In the Afterword to her book The Dark Side: The Inside Story of How the War on Terror Turned into a War on American Ideals, Jane Mayer states:

“The number of patriotic critics inside the administration and out who threw themselves into trying to head off what they saw as a terrible departure from America’s ideals, often at an enormous price to their own careers, is both humbling and reassuring.”

One such person is Jack Goldsmith, a Bush appointee who became chief of the Justice Department’s Office of Legal Counsel in 2003. That position had previously been held by Jay Bybee, who had worked with White House lawyer John Yoo to produce the infamous “torture memos”. The memos redefined the meaning of the word “torture” to exclude techniques that cause pain and suffering short of organ failure or death, and they asserted that the President has the authority to order torture in the name of national security. Goldsmith condemned these memos as deeply flawed and sloppily reasoned. Acting very much against precedent within the Office of Legal Counsel and against strong opposition from the White House, Goldsmith revoked the torture memos before resigning in 2004.

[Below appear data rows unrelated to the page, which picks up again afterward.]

Calculations on TaNb$_3$N$_4$O$_4$ [Cm] with r2SCAN yield a mean interatomic distance between tantalum and its 6 nearest neighbouring atoms of 2.067 Å and a mean interatomic distance between niobium and its 6 nearest neighbouring atoms of 2.058 Å.
With r2SCAN, we obtain for BaGaTaO$_5$ [C2/c] a mean interatomic distance between tantalum and its 6 nearest neighbouring atoms of 1.990 Å.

Computed values

| crystal | space group | case | method | remark | calculated E_gap [eV] |
|---|---|---|---|---|---|
| tetragonal La2InO2 | No. 139 | +1.6% biaxial strain in the (001) plane | HSEsol | - | 0.00 |
| hexagonal Sr2AuZn2Sb3 | No. 194 | at 0.5 GPa | B3LYP | doubtful | 0.18 |
| tetragonal La2CdZnSb2O2 | No. 115 | - | sX-LDA | - | 0.94 |
| 4H-Ge | - | - | LDA (VWN) | - | 0.00 |
| monoclinic Hf2TiSiO8 | No. 10 | at 6 GPa | HSE06 | - | 3.81 |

Following the resignation of Goldsmith, the Office of Professional Responsibility, an internal ethics and oversight group within the Justice Department, undertook an investigation into the revoked torture memos and other legal documents pertaining to interrogation in the war on terror. The purpose was to investigate whether the quality of the legal arguments expressed in the memos was up to the standards expected of Justice Department attorneys. A draft of the report, which was sharply critical of the memos, was completed in the final weeks of the Bush Administration.

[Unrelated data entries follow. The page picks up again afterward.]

crystal; symmetry; system; measured; theory; remark; result
tetragonal ordered YSc0.5In0.5N2; #99; -; -; SCAN0; -; calculated Eg^dir 2.462 eV
wakefieldite (yttrium orthovanadate); -; (001)-plane biaxial strain: -4.5%; unstrained YVO4 (I41/amd): highest zone-centre phonon = 891.1 cm⁻¹ (Raman); r²SCAN; without LO-TO splitting; highest-frequency Γ mode without LO–TO splitting 977 cm-1
thortveitite-type indium germanate; -; (001)-plane biaxial strain: +1%; -; PET-OMAD-S (machine-learned potential); -; "E(ε) − E(0) 1.414 meV atom⁻¹; mean in-plane stress (negative in compression) 1.722 GPa"
trigonal ordered Rb0.5K0.5ZnP; #164; -; -; PBEsol; -; mean atomic volume 25 Å3/atom
B2PAs; I-42d; -; -; PBEsol; -; mean atomic volume 13 Å3/atom
trigonal AlSCl; #156; +0.5% strain applied along the [1-100] axis; -; r²SCAN+D3(BJ); without LO-TO splitting; highest-frequency Γ mode without LO–TO splitting 583 cm-1
InGaSb2; R3m; -; Ga0.5In0.5Sb (alloy, F-43m): band gap = 0.43 eV; HISS; doubtful; calculated band gap Eg 0.6 eV
trigonal Ga5InP3As3; #156; -; -; PET-MAD-S 1.6 (machine-learned potential); -; "stiffness matrix element C44 33.50 GPa; VRH Poisson's ratio 0.251; Vickers hardness predicted by an empirical model 6.152 GPa; polycrystalline longitudinal sound velocity 5.041 km/s; transverse acoustic velocity vT in polycrystalline form 2.906 km/s; Debye temperature from elastic constants 340.8 K"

The report was not welcomed by the Bush Administration. Bush officials refused to turn it over to the incoming administration during the presidential transition. Attorney General Eric Holder still has not seen the report. The Office of Professional Responsibility wants to include the responses of people named in the report before releasing it to Holder. However, those responses have proved difficult to obtain.

If endorsed by Holder, the report could be forwarded to state bar associations for possible disciplinary action.

Members of Congress are beginning to suspect that release of the report may have stalled under pressure from former Justice Department officials. Senate Majority Whip Richard J. Durbin of of Illinois and Senator Sheldon Whitehouse of Rhode Island are demanding an update from the Justice Department.

The torture memos won’t go away. We already know a lot about them. And we know that an investigation has already taken place. It’s time to get this out in the open. This report should not only be released to Congress and the Attorney General. It should be released, insofar as is reasonably possible, to the public. We need to fully appreciate the extent to which our country lost its way before we can get back on the right path.